• _Text section_:
/---
I hear you! When I graduated from university, I took a job that paid $25,000 a year. I loved my work – but I needed to increase my income. 10 years later, I had nearly quadrupled my annual income.

I’m really happy with my current salary, but that’s not stopping me from looking for freelance work. Besides, extra income will help pay off my student loans and consumer debt.

I don’t think there’s a binary division between “earners” and “savers” either. To get ahead, I think you need to do both!

I tend to agree that earning more is much more fun, but you can earn millions and spend more than you earn while ending up in the poor house. Everybody’s favorite slogan “Spend less than you earn” still applies. However, with a higher income, cutting out certain expenses becomes much much easier!

This is a great topic. I think I fall somewhere in between the two (though I am not sure I am a PF nerd ;-) ). For almost 2 decades I worked for a non-profit where earning more was simply not very possible (there were 5 year longevity increases, but no opportunity for raises or promotions or side-hustles). I think that is what made me cost conscious (and having been raised by parents who were children of the Great Depression). But if earning more is only seen as a chance to spend more, that doesn’t improve the long term look,… Read more »
\---
• _Exercise goal_:
Decide whether each statement about the comments on earning and saving agrees with the text above, answering yes or no and quoting the words that settle it.
1. One commenter's first job after university paid $35,000 a year.
2. One commenter thinks that getting ahead takes both earning and saving.
3. The non-profit offered one commenter regular opportunities for promotions.

• _Data extract_:
/---
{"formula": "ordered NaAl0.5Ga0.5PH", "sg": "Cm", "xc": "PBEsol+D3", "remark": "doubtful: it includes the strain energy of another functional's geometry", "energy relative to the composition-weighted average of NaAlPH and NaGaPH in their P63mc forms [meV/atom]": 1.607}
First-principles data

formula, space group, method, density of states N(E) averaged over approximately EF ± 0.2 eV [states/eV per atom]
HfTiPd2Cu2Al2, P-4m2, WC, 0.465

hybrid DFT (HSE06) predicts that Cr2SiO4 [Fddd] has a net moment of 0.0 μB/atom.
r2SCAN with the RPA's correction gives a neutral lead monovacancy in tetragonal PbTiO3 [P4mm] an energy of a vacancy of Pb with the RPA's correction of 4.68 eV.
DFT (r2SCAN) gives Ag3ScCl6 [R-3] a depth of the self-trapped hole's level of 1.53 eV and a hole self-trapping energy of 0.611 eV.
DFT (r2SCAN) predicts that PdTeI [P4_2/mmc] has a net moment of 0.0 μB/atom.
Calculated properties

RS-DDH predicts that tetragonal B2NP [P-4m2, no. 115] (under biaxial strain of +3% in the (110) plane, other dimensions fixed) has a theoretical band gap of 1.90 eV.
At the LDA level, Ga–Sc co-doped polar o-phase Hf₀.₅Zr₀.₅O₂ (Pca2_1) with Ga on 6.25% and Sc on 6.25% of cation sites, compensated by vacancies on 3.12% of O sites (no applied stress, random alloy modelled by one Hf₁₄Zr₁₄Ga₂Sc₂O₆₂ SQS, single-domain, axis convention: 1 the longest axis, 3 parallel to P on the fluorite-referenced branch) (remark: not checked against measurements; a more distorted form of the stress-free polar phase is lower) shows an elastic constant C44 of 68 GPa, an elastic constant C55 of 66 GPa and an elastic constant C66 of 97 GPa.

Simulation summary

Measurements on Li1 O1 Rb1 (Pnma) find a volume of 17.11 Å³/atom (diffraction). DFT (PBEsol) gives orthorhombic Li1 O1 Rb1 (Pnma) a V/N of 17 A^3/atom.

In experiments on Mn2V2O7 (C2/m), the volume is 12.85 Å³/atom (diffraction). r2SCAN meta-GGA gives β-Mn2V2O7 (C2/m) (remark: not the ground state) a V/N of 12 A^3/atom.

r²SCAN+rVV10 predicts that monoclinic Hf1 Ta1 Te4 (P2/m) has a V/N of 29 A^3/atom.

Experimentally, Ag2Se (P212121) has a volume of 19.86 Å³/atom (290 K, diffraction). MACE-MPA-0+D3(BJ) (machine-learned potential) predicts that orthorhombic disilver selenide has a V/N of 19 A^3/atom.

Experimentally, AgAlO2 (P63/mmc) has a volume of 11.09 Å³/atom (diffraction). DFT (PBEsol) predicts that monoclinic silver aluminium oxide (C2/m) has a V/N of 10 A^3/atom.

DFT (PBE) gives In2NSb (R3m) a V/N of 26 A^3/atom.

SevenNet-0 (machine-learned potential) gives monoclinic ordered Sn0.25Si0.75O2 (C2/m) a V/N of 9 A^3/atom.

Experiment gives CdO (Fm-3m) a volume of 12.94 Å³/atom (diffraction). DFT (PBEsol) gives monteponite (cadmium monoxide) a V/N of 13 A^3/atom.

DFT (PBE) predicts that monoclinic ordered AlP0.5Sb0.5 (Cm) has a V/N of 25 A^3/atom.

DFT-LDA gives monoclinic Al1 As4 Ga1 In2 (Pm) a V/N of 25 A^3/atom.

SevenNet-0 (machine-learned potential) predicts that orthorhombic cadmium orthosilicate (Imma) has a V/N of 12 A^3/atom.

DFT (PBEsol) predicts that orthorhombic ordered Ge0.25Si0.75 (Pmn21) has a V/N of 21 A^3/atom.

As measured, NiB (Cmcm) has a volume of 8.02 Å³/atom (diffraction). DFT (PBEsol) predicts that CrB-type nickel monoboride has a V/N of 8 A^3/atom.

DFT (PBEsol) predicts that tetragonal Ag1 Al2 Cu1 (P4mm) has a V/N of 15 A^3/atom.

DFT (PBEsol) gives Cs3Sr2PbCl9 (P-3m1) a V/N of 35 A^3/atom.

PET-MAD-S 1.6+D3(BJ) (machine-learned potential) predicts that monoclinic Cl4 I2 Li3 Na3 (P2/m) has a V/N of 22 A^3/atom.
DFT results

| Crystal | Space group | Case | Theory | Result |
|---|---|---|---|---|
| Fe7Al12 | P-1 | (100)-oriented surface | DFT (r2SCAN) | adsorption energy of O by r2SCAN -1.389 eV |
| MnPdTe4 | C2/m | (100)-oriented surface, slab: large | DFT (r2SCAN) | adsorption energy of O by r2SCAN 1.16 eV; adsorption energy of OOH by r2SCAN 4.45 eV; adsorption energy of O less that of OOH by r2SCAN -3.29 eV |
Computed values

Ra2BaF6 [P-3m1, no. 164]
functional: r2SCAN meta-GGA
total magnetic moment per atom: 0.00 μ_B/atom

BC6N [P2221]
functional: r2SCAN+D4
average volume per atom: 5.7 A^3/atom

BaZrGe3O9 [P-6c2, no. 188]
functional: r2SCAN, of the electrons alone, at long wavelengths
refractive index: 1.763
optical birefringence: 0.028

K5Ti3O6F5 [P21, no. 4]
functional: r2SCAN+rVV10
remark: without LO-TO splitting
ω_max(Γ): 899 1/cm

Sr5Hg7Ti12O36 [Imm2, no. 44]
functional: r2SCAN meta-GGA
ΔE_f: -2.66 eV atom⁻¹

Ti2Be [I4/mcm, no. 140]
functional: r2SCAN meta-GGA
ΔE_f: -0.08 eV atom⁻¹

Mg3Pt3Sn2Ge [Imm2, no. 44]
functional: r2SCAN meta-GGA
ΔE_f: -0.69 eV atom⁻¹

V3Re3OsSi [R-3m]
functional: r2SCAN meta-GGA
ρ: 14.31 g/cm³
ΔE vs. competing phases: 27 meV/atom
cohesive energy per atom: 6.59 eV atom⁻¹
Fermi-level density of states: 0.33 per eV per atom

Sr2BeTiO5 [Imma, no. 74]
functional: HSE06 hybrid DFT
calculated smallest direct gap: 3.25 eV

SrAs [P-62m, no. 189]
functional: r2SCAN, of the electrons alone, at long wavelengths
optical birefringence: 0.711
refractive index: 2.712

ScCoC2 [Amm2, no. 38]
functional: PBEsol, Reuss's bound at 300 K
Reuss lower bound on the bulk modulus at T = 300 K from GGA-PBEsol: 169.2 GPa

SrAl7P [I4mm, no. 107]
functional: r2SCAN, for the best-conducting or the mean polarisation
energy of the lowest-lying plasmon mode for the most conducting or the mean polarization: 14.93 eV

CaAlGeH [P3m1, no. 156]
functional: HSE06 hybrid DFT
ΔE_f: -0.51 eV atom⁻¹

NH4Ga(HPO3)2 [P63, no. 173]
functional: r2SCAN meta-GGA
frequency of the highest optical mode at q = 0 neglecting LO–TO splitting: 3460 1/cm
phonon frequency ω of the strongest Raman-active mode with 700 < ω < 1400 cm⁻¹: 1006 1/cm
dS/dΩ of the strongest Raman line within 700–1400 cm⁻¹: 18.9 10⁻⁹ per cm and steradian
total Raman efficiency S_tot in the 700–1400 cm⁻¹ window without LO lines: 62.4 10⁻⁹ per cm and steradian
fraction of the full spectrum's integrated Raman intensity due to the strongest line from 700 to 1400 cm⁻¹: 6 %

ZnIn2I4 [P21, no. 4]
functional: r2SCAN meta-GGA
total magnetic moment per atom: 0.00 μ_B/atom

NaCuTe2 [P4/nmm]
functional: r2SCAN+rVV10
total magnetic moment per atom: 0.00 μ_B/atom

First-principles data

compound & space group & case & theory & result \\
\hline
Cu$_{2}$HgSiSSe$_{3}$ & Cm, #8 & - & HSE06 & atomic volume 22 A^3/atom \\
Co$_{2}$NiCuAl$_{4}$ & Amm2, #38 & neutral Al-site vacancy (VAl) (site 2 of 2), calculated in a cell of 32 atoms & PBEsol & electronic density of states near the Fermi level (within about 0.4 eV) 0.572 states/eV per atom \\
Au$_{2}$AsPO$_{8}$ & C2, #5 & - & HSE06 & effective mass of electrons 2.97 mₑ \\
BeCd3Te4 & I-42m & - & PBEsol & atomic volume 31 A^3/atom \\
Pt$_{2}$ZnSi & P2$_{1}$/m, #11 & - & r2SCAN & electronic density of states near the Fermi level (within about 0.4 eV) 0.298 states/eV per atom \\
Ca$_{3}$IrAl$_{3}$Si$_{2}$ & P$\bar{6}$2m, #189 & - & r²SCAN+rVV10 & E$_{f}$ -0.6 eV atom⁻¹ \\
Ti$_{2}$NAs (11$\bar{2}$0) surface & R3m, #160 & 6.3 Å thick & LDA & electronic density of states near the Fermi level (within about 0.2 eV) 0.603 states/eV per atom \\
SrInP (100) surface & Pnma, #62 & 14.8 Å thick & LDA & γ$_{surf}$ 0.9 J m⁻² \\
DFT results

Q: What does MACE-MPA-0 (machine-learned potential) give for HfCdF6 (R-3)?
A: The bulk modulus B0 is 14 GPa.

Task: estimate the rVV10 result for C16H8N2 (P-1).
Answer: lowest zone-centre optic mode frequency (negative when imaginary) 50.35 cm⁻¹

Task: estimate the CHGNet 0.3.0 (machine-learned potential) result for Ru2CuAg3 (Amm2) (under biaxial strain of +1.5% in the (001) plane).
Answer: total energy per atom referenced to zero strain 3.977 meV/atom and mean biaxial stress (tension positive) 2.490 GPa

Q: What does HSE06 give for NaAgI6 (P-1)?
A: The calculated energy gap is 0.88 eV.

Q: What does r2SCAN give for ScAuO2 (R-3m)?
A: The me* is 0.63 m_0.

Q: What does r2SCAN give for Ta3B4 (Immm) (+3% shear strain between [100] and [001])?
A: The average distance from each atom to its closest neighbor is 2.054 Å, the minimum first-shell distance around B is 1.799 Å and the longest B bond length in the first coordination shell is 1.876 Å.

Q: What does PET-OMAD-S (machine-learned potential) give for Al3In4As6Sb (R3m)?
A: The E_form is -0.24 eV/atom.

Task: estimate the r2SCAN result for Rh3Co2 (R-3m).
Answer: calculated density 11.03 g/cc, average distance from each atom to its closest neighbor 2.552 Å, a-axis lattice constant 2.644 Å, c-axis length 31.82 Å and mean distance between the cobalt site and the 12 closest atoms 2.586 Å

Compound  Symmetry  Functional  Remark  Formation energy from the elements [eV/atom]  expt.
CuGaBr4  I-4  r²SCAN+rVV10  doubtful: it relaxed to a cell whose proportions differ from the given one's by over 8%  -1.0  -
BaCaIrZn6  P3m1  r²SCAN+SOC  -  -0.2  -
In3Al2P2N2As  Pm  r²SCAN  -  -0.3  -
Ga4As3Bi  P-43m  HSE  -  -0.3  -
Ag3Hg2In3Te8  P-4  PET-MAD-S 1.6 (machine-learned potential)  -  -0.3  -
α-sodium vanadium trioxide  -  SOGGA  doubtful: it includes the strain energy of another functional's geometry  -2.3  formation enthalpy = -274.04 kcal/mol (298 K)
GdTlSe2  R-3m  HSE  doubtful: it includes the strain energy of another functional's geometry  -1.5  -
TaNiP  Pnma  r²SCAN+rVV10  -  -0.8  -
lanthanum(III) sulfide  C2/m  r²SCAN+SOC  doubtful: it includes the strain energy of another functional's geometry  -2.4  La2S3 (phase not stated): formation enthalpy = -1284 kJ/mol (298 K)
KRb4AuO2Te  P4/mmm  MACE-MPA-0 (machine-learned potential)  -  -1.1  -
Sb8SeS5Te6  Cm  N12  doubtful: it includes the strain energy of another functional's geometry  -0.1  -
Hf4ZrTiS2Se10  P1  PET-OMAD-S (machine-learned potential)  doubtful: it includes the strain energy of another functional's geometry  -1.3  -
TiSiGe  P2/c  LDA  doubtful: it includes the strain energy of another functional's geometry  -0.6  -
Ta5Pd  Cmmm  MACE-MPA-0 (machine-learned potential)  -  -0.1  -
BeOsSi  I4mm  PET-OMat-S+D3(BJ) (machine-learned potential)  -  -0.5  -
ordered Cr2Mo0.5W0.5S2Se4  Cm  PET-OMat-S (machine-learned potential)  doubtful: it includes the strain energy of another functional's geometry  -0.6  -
\---
• _Solution_:
1. No: "I took a job that paid $25,000 a year".
2. Yes: "To get ahead, I think you need to do both!"
3. No: "no opportunity for raises or promotions or side-hustles".